ECB policymakers' ``communication is very poor,'' said Jim O'Neill, chief currency economist at Goldman Sachs Group Inc. in London. ``I don't think they know what they're doing.'' Goldman last week lowered its three-month euro forecast to 88 U.S. cents from 98.
Citibank and CIBC World Markets also lowered their forecasts for the euro last week. Citibank now expects the euro to trade at 82 cents in six months, down from the original forecast of 86. CIBC reduced its forecast to 85 cents from 92 by the end of June.
Germany and France, which account for more than half the products and services produced in the 12 nations sharing the euro, have reported less-than-expected first-quarter expansion, with Germany growing 0.4 percent and France slowing to a pace of 0.5 percent. The U.S. economy grew 1.3 percent in the same period.

Intervention Concern
The euro has fallen 3.6 percent versus the dollar since the end of April, becoming the second-worst performing major currency.
It's now almost 2 cents below the level where the ECB bought the currency with other major central banks on Sept. 22 to give it a boost. The ECB subsequently intervened alone on three occasions in November when the euro was between 85 and 87. Each time, the gains didn't last.

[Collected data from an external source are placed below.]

First-principles data

formula & symmetry & case & method & remark & result \\
\hline
bare RuAl(110) & - & surface Al atom (bonded to 6 Ru and 3 Al, and to Ti of the adsorbate; 0.1 Å below the adsorbate-free surface's top heavy atom; one of 2 alike) beside reacted TiBr4 (split into Br3Ti (on Al and Ru) and Br (on Ru)), coverage 1.00 per nm² & r²SCAN on r²SCAN+rVV10 geometries & other products may be lower & Bader charge of Al (ground state) 1.81 e; Bader charge of Al (with the core hole, counting its charge) 0.38 e \\
polar orthorhombic (space group No. 29) HfO2 co-substituted with Gd (6.25% of cation sites) and Ti (3.12% of cation sites) plus compensating O-site vacancies (1.56% of O sites) & - & 0 GPa, Hf29Gd2TiO63 quasirandom supercell, single configuration & r²SCAN+rVV10 & - & mean Bader charge of Gd 2.21 e; mean Bader charge of Hf 2.73 e; mean Bader charge of Ti 2.32 e; mean Bader charge of O -1.36 e \\
unfunctionalized TiN(100) & - & ordered monolayer of the phosphonic acid C8H19O3P (R-PO(OH)2 → RPO3* + H2, R = octyl), 3.74 × 10¹⁴ molecules/cm², 1 per cell & rev-vdW-DF2 & - & number of gauche bonds in the tails 0 per cell; mean number of bonds to the surface 3 per molecule; mean bond length from the molecule's O to the surface's Ti 1.99 Å \\
the reaction 3 Rh(CH2CHCH2)3(g) + 8 SiH2I2(g) → Rh3Si4(s) + 4 SiI4(g) + 9 CH3CHCH2(g) + 7/2 H2(g) & - & - & rev-vdW-DF2 & this method missed its lab check, putting depositions too far uphill & electronic reaction energy -11.45 eV; reaction free energy with each gas at 1 bar (200 °C) -14.78 eV; reaction free energy with each gas at 1 bar (300 °C) -15.55 eV; reaction free energy with each gas at 1 bar (400 °C) -16.31 eV \\
a-SiCN:H (39 at.% H, Si36N22C28H54) & - & one Xe atom & PBE0-D3(BJ) on r²SCAN+rVV10 geometries & not checked against measurements; the glass is a bond-switching model & barrier to permeation (highest point of the easiest path through the glass, relative to the free gas, median over 5 cells) 1.25 eV; barrier to diffusion (highest point of the easiest path through the glass, relative to the lowest site, median over 5 cells) 1.40 eV \\
glassy InGaZnO4 & - & O atom (bonded to 2 In and 1 Zn; 2.81 Å from the defect) at an O vacancy holding one H (charge -1; as H on metal; the missing O was bonded to 1 In, 1 Ga and 1 Zn; nearest metals Zn at 2.0 Å, In at 2.1 Å, Ga at 2.2 Å, Ga at 2.6 Å and Ga at 2.9 Å) & DFT-r2SCAN & not checked against measurements; a learned potential made the glass; it may ionize in a larger cell; metals trap two of the electrons, and in HSE06 such forms are almost never as stable as charge +1; without the cell's charged background, about 0.2 eV higher per unit of positive charge; with the core hole its sign may differ & initial-state O 1s binding-energy shift (relative to its element's mean in the defect-free film) -0.37 eV; initial-state O 1s binding-energy shift (relative to the same atom without the defect) -0.09 eV \\
the gas-phase reaction AlMe2(OSiH3) → AlMe(OSiH3) + Me & - & - & ωB97M(2)//PBE0-D3(BJ) & not checked against measurements & bond dissociation enthalpy at 298 K 351.3 kJ/mol \\
NH2-loss channel in gas-phase electron ionization of GeH2(NH2) yielding 2 electrons and GeH2⁺ as loosely associated fragments & - & - & r²SCAN-D4//ωB97X-D3(BJ) & not checked against measurements & thermochemical threshold energy at 0 K 11.54 eV \\
Al–W pair (neutral atoms, isolated) & - & state: lowest found, energy reference: free atoms & scalar-relativistic r²SCAN & not checked against measurements & interaction energy (0.25 Å apart) 9069.5 eV; interaction energy (0.3 Å apart) 5757.3 eV; interaction energy (0.35 Å apart) 3845.7 eV; interaction energy (0.4 Å apart) 2675.6 eV; interaction energy (0.45 Å apart) 1910.6 eV; interaction energy (0.5 Å apart) 1383.6 eV \\
rutile tin dioxide & P4_2/mnm & tin-site magnesium (Mg_Sn), charge 0, spin 1, about C2v symmetry, nucleus: O with 2 Sn at 2.15 to 2.18 Å and 1 Mg at 2.22 Å, with the most spin, mean of 2 alike & DFT-HSE06 & - & net p spin on the atom (in its PAW sphere) 0.719 electrons \\
Ge–O bond scission in Ge(OH)3-OGeH3, a molecular model of GeO2, via acidic hydrolysis with H3O⁺ in water & - & 3 extra explicit H2O, [etchant] = 1 M, associative pathway & ωB97M-V/SMD//B3LYP-D4 & this method missed its lab check; probably too high, as the hydronium must stay beside the bond & electronic energy of the reactant complex relative to the separated reactants -46.3 kJ/mol; electronic energy of the first transition state relative to the separated reactants (Ge-O forms and H transfer) -29.0 kJ/mol; electronic energy of the intermediate relative to the separated reactants (adduct) -39.2 kJ/mol; electronic energy of the second transition state relative to the separated reactants (Ge-O breaks and 2 H transfers) -20.4 kJ/mol; electronic energy of the product complex relative to the separated reactants -40.6 kJ/mol \\
glassy In2O3 & - & In atom (bonded to 5 O at 2.08 to 2.23 Å) (the higher in coupling of 2 such), melt-quench model no. 4, without defects & LAK on r²SCAN geometries & such values missed their lab check, which had only other elements; a learned potential made the glass & quadrupole coupling C_Q of ¹¹⁵In 68 MHz \\
fluorinated (0001) surface of α-Al2O3 with a bridging F density of 15.3 nm⁻² & - & N atom (in NH; bonded to H, and to F and 2 Al of the surface) of reacted NH (turned into FHN (with F from the slab, on Al)), coverage = 0.73/nm2 & PBEsol ΔSCF on r²SCAN+rVV10 geometries & its lab check passed, but had no case like this; other products may be lower & core-level N 1s binding energy (from the vacuum level of the adsorbate-free surface, calibrated to one measured line) 406.82 eV \\
Ta(NH3) adsorbed on the N termination of epsilon-TaN(10-11) & - & - & rev-vdW-DF2 & - & net Bader charge on the adsorbate 1.05 e; work function change on adsorption (one adsorbate per 1.12 nm²) -1.34 eV; highest harmonic wavenumber of the adsorbate 3387 cm-1 \\
clean Ge(100)-p(2×2) surface with asymmetric dimers & - & Si atom (in Cl2HSi; bonded to H and 2 Cl, and to Ge of the surface) of reacted SiHCl3 (split into Cl2HSi (on Ge) and Cl (on Ge)), coverage = 0.78/nm2 & HSE06 ΔSCF on r²SCAN+rVV10 geometries & not checked against measurements; other products may be lower & core-level Si 2p3/2 binding-energy shift (relative to Si bonded to H and 3 Cl in gaseous SiHCl3) -3.08 eV \\
zircon-type hafnium silicate & - & oxygen-site nitrogen (N_O), charge +2, spin 1/2, about C1 symmetry, nucleus: O with 1 N at 1.41 Å, 1 Si at 1.77 Å and 2 Hf at 2.46 to 2.49 Å, 1.41 Å from the atom with the most spin & r²SCAN on HSE06 geometries & a lower, rearranged state exists; in a test radical the isotropic part was over 25% off the all-electron value & isotropic ¹⁷O hyperfine coupling a -24.2 MHz; axial ¹⁷O hyperfine coupling b (A∥ = a + 2b) -13.4 MHz \\
LiNbO3 & R3c & LiNbO3-type structure, in compression along [2-1-10], other stresses relaxed & DFT-r2SCAN & - & transverse strain (perpendicular to the load and to [01-10], at 12% compressive strain) 3.2 %; transverse strain (perpendicular to the load and to [01-10], at 14% compressive strain) 3.9 %; transverse strain (perpendicular to the load and to [01-10], at 16% compressive strain) 4.7 % \\
gaseous CpH & - & name: cyclopentadiene & ωB97M-V without VV10//ωB97X-D3(BJ) & - & dipole moment 0.45 D; mean static electronic polarizability 8.54 Å³ \\
cubic aluminum & Fm-3m & (111) cleavage through a layer of substitutional Ge on Al sites, 1 Ge per 4 primitive in-plane unit cells (planar density 3.63 × 10¹⁴ cm⁻²), electrically neutral cell, fracture plane between layers 2.30 Å apart, Ge inside the crystal before fracture & DFT-r2SCAN & - & Bader charge of Ge -1.37 e; shortest Ge-Al distance 2.82 Å; expansion normal to the sheet 0.00 Å \\
B–Y pair (neutral atoms, isolated) & - & lowest-lying state found, central collision (b = 0), energy in the centre-of-mass frame & scalar-relativistic CCSD(T) & not checked against measurements & distance of closest approach (at 1 eV) 1.660 Å; distance of closest approach (at 3 eV) 1.515 Å; distance of closest approach (at 10 eV) 1.281 Å; distance of closest approach (at 30 eV) 1.050 Å; distance of closest approach (at 100 eV) 0.804 Å; distance of closest approach (at 300 eV) 0.576 Å \\
sinoite (disilicon dinitride oxide) & - & silicon-site aluminum (Al_Si), charge 0, spin 1/2, about C1 symmetry, nucleus: N with 2 Si at 1.68 to 1.70 Å and 1 Al at 1.81 Å, 2.89 Å from the atom with the most spin & DFT-HSE06 & - & principal ¹⁴N hyperfine value (smallest in size) 2.86 MHz; principal ¹⁴N hyperfine value (middle in size) 3.03 MHz; principal ¹⁴N hyperfine value (largest in size) 11.8 MHz; core-polarization part of the isotropic ¹⁴N hyperfine coupling -2.82 MHz \\
gas-phase reaction BH2Br → BHBr + H & - & - & a collision-limit estimate on CCSD(T)//PBE0-D3(BJ) & not checked against measurements & log10 of an upper bound on the high-pressure rate constant in s⁻¹ (200 °C) -31.1; log10 of an upper bound on the high-pressure rate constant in s⁻¹ (300 °C) -22.7; log10 of an upper bound on the high-pressure rate constant in s⁻¹ (400 °C) -16.8 \\
zinc-blende SiGe & - & silicon-site tantalum (Ta_Si), an ordered alloy, charge +1, atom: Ge with 3 Si at 2.46 to 3.11 Å, 1 Ta at 2.64 Å and 1 Ge at 2.75 Å, 1.7 Å from the defect & PBEsol ΔSCF on r²SCAN geometries & such values missed their lab check; one k-point can split like atoms by about 0.3 eV & core-level Ge 2p binding-energy shift (relative to the perfect crystal) -0.10 eV \\
N_O in the Ti3AlC(001)–m-HfO2(001)–Ti3AlC(001) capacitor stack & - & within the monoclinic HfO2 layer, d = 4.6 Å from the electrode's outermost plane, interface 1, 3 Hf neighbours, 7.5×10¹³ cm^-2 & DFT-r2SCAN & one site in one model & charge state at the electrode's Fermi level -1 e; number of Bader electrons that the electrode gains from the defect -0.24; Bader charge of the N atom -1.76 e; length of the N atom's shortest bond, to Hf 2.07 Å \\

Welteke said in an interview in Frankfurter Allgemeine Zeitung last week that the euro's losses have contributed to inflation in the region, fanning speculation the ECB may step in to buy euros. A weakening currency may cause inflation by making imports more expensive.
Currency intervention by the ECB may not help boost the euro, because ``the bank's action will prove that the ECB's surprise rate reduction was a total mistake,'' Barclays Bank's Sakuma said. ``Whenever the currency jumps by intervention, we will all rush to dump euros.''
In other trading, the dollar rose to 1.7761 Swiss francs from 1.7742 in New York. The British pound fell to $1.4202 from $1.4225 Friday.